What this exercise asks:
[1] According to the scala-am wiki page, what kind of errors is the analysis meant to detect?
[2] Check each statement against the scala-am wiki page and reply yes or no, quoting the words that decide it: (a) the documentation is guaranteed to be fully current; (b) the language to be analyzed has three kinds of expressions; (c) expressions in scala-am must carry a position label.

Source passage:
· · · ·

Example: analyzing unbound variables in lambda calculus terms - acieroid/scala-am GitHub Wiki
As a first example, we show how to add support for a language into scala-am, and
how to perform a simple analysis on this language. This documentation might not
be completely up-to-date, and we refer to the file LambdaCalculus.scala
for a
compilable version of this example.
We want to build an analysis that detects unbound variable errors that might arise during the interpretation of a lambda-culculus term. First of all, we need to define what we mean by a lambda-calculus term. That is, we need to define the expressions of the language we want to analyze. We have three kind of expressions:
- Abstraction:
(lambda (x) e)
- Application:
(e1 e2)
- Variable reference:
x
In scala-am, expressions have to be labelled with a position, representing the
position of the expression in the program text. We define the LamExp
trait
that specifies how to access this positional.
import scala.util.parsing.input.Position
/** A lambda calculus expression is represented by a LamExp. It needs to have a
* position to identify its location in the input file. */
trait LamExp {
val pos: Position
}
/** We have to tell scala-am that LamExp are actually expressions */
object LamExp {
implicit val isExp: Expression[LamExp] = new Expression[LamExp] {
def pos(e: LamExp) = e.pos
}
}
/** An abstraction: lambda x. e */
case class Lam(x: String, e: LamExp, pos: Position) extends LamExp {
override def toString = s"(lambda ($x) $e)"
}
/** An application: (e1 e2) */
case class App(e1: LamExp, e2: LamExp, pos: Position) extends LamExp {
override def toString = s"($e1 $e2)"

· · · ·

Material shown:

DFT results

| crystal | system | functional | remark | result |
|---|---|---|---|---|
| Cu2O(100) with 5.6 bridging OH per nm² (a model of copper's native oxide) versus amorphous SiO2 with 4.1 OH per nm² | initial uptake of tricarbonyl(trimethylenemethane)ruthenium after the inhibitor acetylacetone (enol) (100 Pa; a layer with a one-molecule gap in each cell wherever it stays), precursor at 10 Pa | transition-state theory on optB88-vdW//r²SCAN+rVV10 (no better than guessing on published processes) | r2SCAN+rVV10 missed its lab check on sticking probabilities; first steps on ideal surfaces, not a film's selectivity; one patch of a glass that a learned potential made; the limits are for a further step that takes 1 s or no time; the reference surface relaxed to a lower form; the slab has a lower form; this approach missed its lab check on selectivity; uptake on oxidised Cu is rough | lower bound on log10 of the oxidized Cu:SiO2 uptake-rate ratio at 150 °C -11.6; lower bound on log10 of the oxidized Cu:SiO2 uptake-rate ratio at 250 °C -10.3; lower bound on log10 of the oxidized Cu:SiO2 uptake-rate ratio at 350 °C -8.6; upper limit of the common logarithm of the ratio of the uptake rate on oxidized copper to that on SiO2 at 150 °C -7.1; upper limit of the common logarithm of the ratio of the uptake rate on oxidized copper to that on SiO2 at 250 °C -3.5; upper limit of the common logarithm of the ratio of the uptake rate on oxidized copper to that on SiO2 at 350 °C -0.7 |
| amorphous InGaZnO4 generated with a cooling rate of 3 K/ps | Zn atom (bonded to 4 O; to 5 O without the defect; 3.26 Å from the defect) at interstitial H (charge -1; as H on metal; nearest metals Zn at 1.7 Å, Ga at 1.8 Å, Ga at 3.0 Å, Zn at 3.3 Å and Ga at 3.3 Å) | HSE06 on r²SCAN geometries | such values missed their lab check; a learned potential made the glass; usually not the lowest form at this charge; includes a lasting rearrangement of the glass | QCC C_Q for Zn-67 21.8 MHz |
| CCC adsorbed on Al/Sc-terminated Al3Sc(111) | - | optB88-vdW//rev-vdW-DF2 | the same calculation in rev-vdW-DF2 missed its lab check | formation energy referenced to gas-phase CH4 and H2 4.82 eV |
| isolated Hf atom on defective free-standing ML 1H-WS2 (one V_S, upper S sublayer) | - | r²SCAN+rVV10 | this method missed its lab check | adsorption energy at the most stable site, relative to the isolated atom (positive = bound) 6.40 eV; transition-state energy relative to the isolated atom, for passage through the sheet -0.02 eV; energy change on moving one Hf atom from the bulk to its most stable site 0.28 eV; transition-state energy of through-layer migration, bulk hafnium as reference 6.67 eV; most favourable site energy, adatom on the perfect sheet taken as zero -4.24 eV; transition-state energy of through-layer migration, adatom on the pristine layer as reference 2.15 eV |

· · · ·

Answers by item:
[1] Unbound variable errors that might arise during the interpretation of a term.

[2]
(a) No: "This documentation might not be completely up-to-date".
(b) Yes: "We have three kind of expressions".
(c) Yes: "expressions have to be labelled with a position".